We can’t take ground standing still. That’s principle number one. And it’s the difference between playing offense and defense. However, if we’re not playing some version of ball – basket, foot, base – what does it mean to play offense in everyday life?

I won’t lie – I’ve been a huge Steelers’ fan since I was old enough to sit up in front of the TV. Since my father was from western PA, I was raised on the “Terrible Towel”. (Steelers’ thing.) Right this minute, I just finished watching the Steelers lose to Dallas. Pittsburg beat themselves, but more on that later. Right now, I’m going with the football analogy. There’s a lesson in it somewhere.

The Pittsburg Steelers and the Dallas Cowboys are ancient rivals dating back, I’ve heard, to the Civil War. At any rate, I’ve never heard of anyone who’s ever listed both of them on their favorites’ roster. I don’t think it’s allowed.

Nevertheless, both the Steelers and the Cowboys are phenomenal teams with stellar records and a total of eleven Super Bowl championships between them. I won’t mention that Pittsburg has six of those – the most in the NFL . . . But either way, both teams are offensive titans. So – how does that happen?

Preparation. Probably three quarters of offensive prep happens behind the scenes, before the big game – or the big presentation or election or military campaign or agent pitch or, closer to home, the big showdown with the teenage drama queen or even the big marriage proposal. (Do not approach the teenager without a battle plan.)

Discovering what we need for those goals takes research. You can bet NFL teams know exactly what they need to win. Every year during draft season, teams go shopping for specific positions: a good back-up QB, a quick receiver or a couple of crushing defensive linemen. The key is knowing. What do you need? Education? A business plan? Capital? Equipment? Personnel? A mentor? Whatever your dream might be, it takes pre-prep – practical, mental, emotional and intellectual. Which, frankly, is a lot. Some people get derailed just looking at the prep: market research for the job, grad school for the career, two-a-day practices for the team, rehearsals for the audition, fund-raising for the election, and/or my personal favorite – endless edits and rewrites for the books. The prep is as varied as the dream.

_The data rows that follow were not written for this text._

{"compound": "W2Co3Cu", "space_group": "R-3m", "system": "on the lattice of Nb2Co3Cu", "method": "DFT (PBEsol)", "net magnetization [μ_B/atom]": 0.29}
{"compound": "Al3CuFe2", "space_group": "P4/mmm, tetragonal", "system": "+1.5% uniaxial strain along [110], other dimensions held", "method": "WC", "net magnetization [μ_B/atom]": 0.03}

Simulation summary

rutile MgF$_2$ in P4$_2$/mnm, No. 136, (110) biaxial strain, ε = +3%
functional: TM
theoretical band gap: 6.69 eV
experiment: unstrained MgF2 (P42/mnm): band gap 12.4 eV (reflectance)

Computed values

Calculations on orthorhombic TlCuZrTe$_3$ [Cmcm] with mBJ yield a calculated mBJ band gap of 0.00 eV.
With mBJ, we obtain for chalcopyrite cadmium silicon arsenide a calculated mBJ band gap of 1.52 eV. Measurements on CdSiAs2 (I-42d) find a band gap of 1.6 eV.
First-principles data

Q: What does r²SCAN give for Co3ZnSn2 (space group P6/mmm)?
A: The volume is 16.5 Å³/atom.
First-principles data

Q: What does r²SCAN+D4 give for a 2D sheet of ZnCaAsCl [R-3m] (2 layers)?
A: The ionization energy is 5.04 eV.

Task: estimate the DFT (r2SCAN) result for the (001) facet of KGaH2 (potassium gallium hydride) [Cmcm] (13.5 Å film).
Answer: ionization energy 2.84 eV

Strategy.  Having a plan is the practical step toward your offense. You can bet Steelers’ quarterback Ben Roethlisberger (aka “Big Ben”) has an offensive strategy. He and his team design plays and memorize them. They run them to see which work and which don’t. If necessary, they go back to the drawing board and redesign plays. We need the same – a strategy.

As they say, “Plan your work and work your plan.” It all starts with that; we can’t simply just “work the plan”.

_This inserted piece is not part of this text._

Calculated properties

TiPt2Zn2 (C2/m), (001) surface, 13.3 Å film
functional: PBEsol
specific surface energy: 1.50 J/m^2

K2CdSnS4 (space group I-4) was studied in DFT-r2SCAN, where its V/N equals 29 Å3/atom. Substitutional hydrogen on the oxygen site (site 1 of 3) in thortveitite-type calcium pyroarsenate (space group C2/m) (sublattice concentration 1/21) was studied in DFT-r2SCAN, where its total spin magnetic moment of the cell equals 1 Bohr magnetons and its maximum atom-resolved spin moment equals 0.085 Bohr magnetons. A (001)-oriented surface of Ti2Au (space group I4/mmm) (16.7 Å thick layer) was studied in DFT-r2SCAN, where its calculated energy gap equals 0.0 eV. Within MACE-MPA-0 (machine-learned potential), a neutral Se-on-Te antisite (site 1 of 2) in Sc6Si2Te3Se (space group P-1) (36-atom cell, from the pure elements) is found to have an energy of formation of -0.8 eV. Within DFT-r2SCAN, substitutional arsenic on the selenium site (next to 1 La, 3 Na and 2 Y) in Na2LaYSe4 (space group P2/m) (sublattice concentration 1/16) is found to have a total spin magnetic moment of the cell of 1 Bohr magnetons and a maximum atom-resolved spin moment of 0.531 Bohr magnetons. A two-dimensional crystal of 16H polytype of cadmium(II) iodide (space group P6_3mc) (layer number N = 1) was studied in HLE16, where its conduction band minimum below the vacuum level equals 4.7 eV. HfGaAl (space group P4/nmm) was studied in DFT-r2SCAN, where its ΔE_f equals -0.5 eV per atom. Within DFT-r2SCAN, FeCo3Pd2 (space group P3m1) is found to have a V/N of 13 Å3/atom.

Imagine the Steelers hitting the field and “winging it.” That would be entertaining . . . for the Cowboys. Not for me.

Work. Speaking of work, that’s the next step. And it’s the step where many people get sidetracked – although not at first. People realize that their dreams will take work; we often just don’t really grasp the length and breadth of it. Whether we pay in terms of time, energy, money or other resources, there is a cost. Part of our strategic plan should be examining what that cost might be and then counting it: “Can I do this?”

Football players work – and not just when they hit the NFL. At the very latest, NFL hopefuls begin playing in high school and most earlier than that. (My boys started in second grade.) Then those players work to get into college and then to make that team. Then they have to perform for the NFL scouts who shop the college teams, hoping those scouts will make them an offer during the draft. And once they’ve gotten that elusive NFL contract, then the work begins: the excruciating practices, the studying which, for them, includes plays and films and even reports on the strengths and weaknesses of opponents. The work never ends for football players. And it often never quite ends for us either.

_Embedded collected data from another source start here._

DFT results

thallium antimony telluride (TlSbTe₂) in C2/m was studied in SevenNet-l3i5 (machine-learned potential), where its stiffness matrix element C44 equals 17.11 GPa, its Poisson's ratio (Hill) equals 0.312, its polycrystalline P-wave velocity equals 2.519 km s⁻¹, its S-wave velocity of the polycrystalline material equals 1.317 km s⁻¹ and its Debye temperature ΘD from the average sound velocity equals 134.4 K.

Within DFT-PBEsol, NaRhS2 in P-3m1 is found to have a stiffness matrix element C44 of 28.19 GPa, a Poisson's ratio (Hill) of 0.283, a polycrystalline P-wave velocity of 5.232 km s⁻¹, a S-wave velocity of the polycrystalline material of 2.877 km s⁻¹ and a Debye temperature ΘD from the average sound velocity of 367.4 K.

La₄SnSe₃ in I4/mmm was studied in PET-MAD-S 1.6 (machine-learned potential), where its stiffness matrix element C44 equals 15.35 GPa, its Poisson's ratio (Hill) equals 0.307, its polycrystalline P-wave velocity equals 3.991 km s⁻¹, its S-wave velocity of the polycrystalline material equals 2.107 km s⁻¹ and its Debye temperature ΘD from the average sound velocity equals 224.6 K.

Pd₆AgBi in P4/mmm was studied in PET-OMat-S (machine-learned potential), where its stiffness matrix element C44 equals 49.55 GPa, its Poisson's ratio (Hill) equals 0.390, its polycrystalline P-wave velocity equals 3.838 km s⁻¹, its S-wave velocity of the polycrystalline material equals 1.630 km s⁻¹ and its Debye temperature ΘD from the average sound velocity equals 214.5 K.

Within PET-OMat-S (machine-learned potential), Ta₂Co₃Sn in P6₃/mmc is found to have a stiffness matrix element C44 of 56.19 GPa, a Poisson's ratio (Hill) of 0.327, a polycrystalline P-wave velocity of 4.841 km s⁻¹, a S-wave velocity of the polycrystalline material of 2.454 km s⁻¹ and a Debye temperature ΘD from the average sound velocity of 336.9 K.

Within SevenNet-l3i5 (machine-learned potential), RuPtNi₂Al₄ in P4mm is found to have a stiffness matrix element C44 of 57.61 GPa, a Poisson's ratio (Hill) of 0.382, a polycrystalline P-wave velocity of 5.307 km s⁻¹, a S-wave velocity of the polycrystalline material of 2.323 km s⁻¹ and a Debye temperature ΘD from the average sound velocity of 331.3 K.

Within MACE-MPA-0 (machine-learned potential), Ti₅TaCo₄ in P4/mmm is found to have a stiffness matrix element C44 of 57.48 GPa, a Poisson's ratio (Hill) of 0.387, a polycrystalline P-wave velocity of 5.247 km s⁻¹, a S-wave velocity of the polycrystalline material of 2.253 km s⁻¹ and a Debye temperature ΘD from the average sound velocity of 314.0 K.

MgCuAgTiS₄ in I4̄ was studied in PET-OMat-S+D3(BJ) (machine-learned potential), where its stiffness matrix element C44 equals 17.54 GPa, its maximum zone-centre vibrational frequency of the computational cell equals 415.8 cm⁻¹, its enthalpy of mixing ΔH_mix from the I4̄ end members MgAg₂TiS₄ and MgCu₂TiS₄ equals 0.290 meV atom⁻¹, its Poisson's ratio (Hill) equals 0.411, its polycrystalline P-wave velocity equals 4.912 km s⁻¹ and its S-wave velocity of the polycrystalline material equals 1.909 km s⁻¹.

Within PET-OMat-S (machine-learned potential), MoCrC in P3m1 is found to have a stiffness matrix element C44 of 102.0 GPa, a Poisson's ratio (Hill) of 0.277, a polycrystalline P-wave velocity of 7.289 km s⁻¹, a S-wave velocity of the polycrystalline material of 4.048 km s⁻¹ and a Debye temperature ΘD from the average sound velocity of 599.1 K.

ScRhCoIn in F4̄3m was studied in DFT-PBEsol, where its stiffness matrix element C44 equals 88.08 GPa, its Poisson's ratio (Hill) equals 0.295, its polycrystalline P-wave velocity equals 5.438 km s⁻¹, its S-wave velocity of the polycrystalline material equals 2.930 km s⁻¹ and its Debye temperature ΘD from the average sound velocity equals 392.7 K.

Within SevenNet-l3i5 (machine-learned potential), Hf₄CrN₄ in I4/m is found to have a stiffness matrix element C44 of 79.29 GPa, a maximum zone-centre vibrational frequency of the computational cell of 451.2 cm⁻¹, a Poisson's ratio (Hill) of 0.332, a polycrystalline P-wave velocity of 4.787 km s⁻¹, a S-wave velocity of the polycrystalline material of 2.398 km s⁻¹ and a Debye temperature ΘD from the average sound velocity of 347.2 K.

MgPtPdAl in F4̄3m was studied in DFT-PBEsol, where its stiffness matrix element C44 equals 81.74 GPa and its Poisson's ratio (Hill) equals 0.395.

Within MACE-MPA-0 (machine-learned potential), Fe₃CoNi₁₂ in P4/mmm is found to have a stiffness matrix element C44 of 135.0 GPa and a Poisson's ratio (Hill) of 0.290.

Nb₂RhAl₃ in P6₃/mmc was studied in PET-OMat-S (machine-learned potential), where its stiffness matrix element C44 equals 103.0 GPa, its maximum zone-centre vibrational frequency of the computational cell equals 499.5 cm⁻¹, its Poisson's ratio (Hill) equals 0.241, its polycrystalline P-wave velocity equals 6.547 km s⁻¹, its S-wave velocity of the polycrystalline material equals 3.824 km s⁻¹ and its Debye temperature ΘD from the average sound velocity equals 504.4 K.

Within PET-MAD-S 1.6 (machine-learned potential), V₃C₂ in P4/mbm is found to have a stiffness matrix element C44 of 153.7 GPa, a maximum zone-centre vibrational frequency of the computational cell of 633.4 cm⁻¹, a Poisson's ratio (Hill) of 0.201, a polycrystalline P-wave velocity of 8.744 km s⁻¹, a S-wave velocity of the polycrystalline material of 5.351 km s⁻¹ and a Debye temperature ΘD from the average sound velocity of 841.1 K.

Within PET-OMat-S (machine-learned potential), Ni3AlTe4 in I-42m is found to have a stiffness matrix element C44 of 13.20 GPa, a maximum zone-centre vibrational frequency of the computational cell of 282.8 cm⁻¹, a Poisson's ratio (Hill) of 0.421, a polycrystalline P-wave velocity of 3.592 km s⁻¹, a S-wave velocity of the polycrystalline material of 1.326 km s⁻¹ and a Debye temperature ΘD from the average sound velocity of 153.6 K.

NaAl₂TaO₆ in R3̄ was studied in DFT-PBEsol, where its stiffness matrix element C44 equals 59.37 GPa, its Poisson's ratio (Hill) equals 0.265, its polycrystalline P-wave velocity equals 6.912 km s⁻¹, its S-wave velocity of the polycrystalline material equals 3.909 km s⁻¹ and its Debye temperature ΘD from the average sound velocity equals 582.0 K.

FeNi₅ in P4/mmm was studied in EAM (force field), where its stiffness matrix element C44 equals 165.2 GPa, its Poisson's ratio (Hill) equals 0.285, its polycrystalline P-wave velocity equals 6.346 km s⁻¹, its S-wave velocity of the polycrystalline material equals 3.478 km s⁻¹ and its Debye temperature ΘD from the average sound velocity equals 524.1 K.

Within PET-OMat-S (machine-learned potential), Ti₃Co₂ in P4/mmm is found to have a stiffness matrix element C44 of 64.20 GPa, a Poisson's ratio (Hill) of 0.328, a polycrystalline P-wave velocity of 5.886 km s⁻¹, a S-wave velocity of the polycrystalline material of 2.981 km s⁻¹ and a Debye temperature ΘD from the average sound velocity of 413.3 K.

MoIr₂Rh₄Ga in P4/mmm was studied in PET-MAD-S 1.6 (machine-learned potential), where its stiffness matrix element C44 equals 178.7 GPa, its maximum zone-centre vibrational frequency of the computational cell equals 248.5 cm⁻¹, its enthalpy of mixing ΔH_mix from the P4/mmm end members MoRh₆Ga and MoIr₆Ga equals 7.265 meV atom⁻¹, its Poisson's ratio (Hill) equals 0.283, its polycrystalline P-wave velocity equals 5.436 km s⁻¹ and its S-wave velocity of the polycrystalline material equals 2.989 km s⁻¹.

Within PET-OMAD-S (machine-learned potential), Y₂Sc₂Ge₂N in I4/mmm is found to have a stiffness matrix element C44 of 46.24 GPa, a Poisson's ratio (Hill) of 0.225, a polycrystalline P-wave velocity of 5.783 km s⁻¹, a S-wave velocity of the polycrystalline material of 3.446 km s⁻¹ and a Debye temperature ΘD from the average sound velocity of 422.6 K.

Within MACE-MPA-0 (machine-learned potential), Ti₂Nb₂CN₃ in P4/mmm is found to have a stiffness matrix element C44 of 86.43 GPa, a Poisson's ratio (Hill) of 0.301, a polycrystalline P-wave velocity of 8.203 km s⁻¹, a S-wave velocity of the polycrystalline material of 4.378 km s⁻¹ and a Debye temperature ΘD from the average sound velocity of 666.6 K.

Within PET-OMAD-S (machine-learned potential), LaRhGe in I4₁md (remark: doubtful: it relaxed to a cell whose proportions differ from the given one's by over 8%) is found to have a stiffness matrix element C44 of 6.94 GPa, a Poisson's ratio (Hill) of 0.448, a polycrystalline P-wave velocity of 3.675 km s⁻¹, a S-wave velocity of the polycrystalline material of 1.131 km s⁻¹ and a Debye temperature ΘD from the average sound velocity of 137.4 K.

Sc₃Ir₂Co in P3̄m1 was studied in MACE-MPA-0 (machine-learned potential), where its stiffness matrix element C44 equals 68.60 GPa, its Poisson's ratio (Hill) equals 0.302, its polycrystalline P-wave velocity equals 4.990 km s⁻¹, its S-wave velocity of the polycrystalline material equals 2.657 km s⁻¹ and its Debye temperature ΘD from the average sound velocity equals 347.8 K.

Within MACE-MPA-0 (machine-learned potential), Mg₂Ni₃In in P6₃/mmc is found to have a stiffness matrix element C44 of 22.64 GPa, a Poisson's ratio (Hill) of 0.343, a polycrystalline P-wave velocity of 4.642 km s⁻¹, a S-wave velocity of the polycrystalline material of 2.267 km s⁻¹ and a Debye temperature ΘD from the average sound velocity of 305.4 K.

Mg₂Ni₃As in P6₃/mmc was studied in PET-OMat-S (machine-learned potential), where its stiffness matrix element C44 equals 41.10 GPa, its Poisson's ratio (Hill) equals 0.295, its polycrystalline P-wave velocity equals 5.538 km s⁻¹, its S-wave velocity of the polycrystalline material equals 2.987 km s⁻¹ and its Debye temperature ΘD from the average sound velocity equals 414.0 K.

Within EAM (force field), Co₃NiCu₃ in R3m is found to have a stiffness matrix element C44 of 52.60 GPa, a Poisson's ratio (Hill) of 0.312, a polycrystalline P-wave velocity of 5.086 km s⁻¹, a S-wave velocity of the polycrystalline material of 2.660 km s⁻¹ and a Debye temperature ΘD from the average sound velocity of 393.8 K.

Within PET-MAD-S 1.6 (machine-learned potential), PdAu₈ in I4/mmm is found to have a stiffness matrix element C44 of 31.17 GPa, a Poisson's ratio (Hill) of 0.404, a polycrystalline P-wave velocity of 2.945 km s⁻¹, a S-wave velocity of the polycrystalline material of 1.181 km s⁻¹ and a Debye temperature ΘD from the average sound velocity of 153.4 K.

Pt₂NiAl₄ in R3̄m was studied in SevenNet-0 (machine-learned potential), where its stiffness matrix element C44 equals 14.56 GPa, its Poisson's ratio (Hill) equals 0.426, its polycrystalline P-wave velocity equals 4.262 km s⁻¹, its S-wave velocity of the polycrystalline material equals 1.531 km s⁻¹ and its Debye temperature ΘD from the average sound velocity equals 209.7 K.

Within EAM (force field), PtAg₈ in I4/mmm is found to have a stiffness matrix element C44 of 54.24 GPa, a Poisson's ratio (Hill) of 0.350, a polycrystalline P-wave velocity of 3.569 km s⁻¹, a S-wave velocity of the polycrystalline material of 1.716 km s⁻¹ and a Debye temperature ΘD from the average sound velocity of 225.3 K.

Within hybrid DFT (HSE06), SrCaF₂ in R3̄m is found to have a stiffness matrix element C44 of 23.70 GPa and a Poisson's ratio (Hill) of 0.288.

Rb₂NaAs in P6₃/mmc was studied in DFT-PBEsol, where its stiffness matrix element C44 equals 9.24 GPa, its Poisson's ratio (Hill) equals 0.247, its polycrystalline P-wave velocity equals 2.893 km s⁻¹, its S-wave velocity of the polycrystalline material equals 1.677 km s⁻¹ and its Debye temperature ΘD from the average sound velocity equals 169.3 K.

Going on offense means being proactive, taking the lead before opponents even know the competition has begun. But this is the important thing: going on offense doesn’t mean we have to enter the world as the biggest, fastest, smartest, prettiest, or any “-est” thing; it’s not about the resources we’re born with or given or even about lucky breaks. What it does mean is that we do have to design the best strategy, do the most complete prep, and work harder than anyone else. It’s about how badly we want that dream and about the offense we put together to make it happen – which qualifies everyone.

I know Big Ben would agree with that.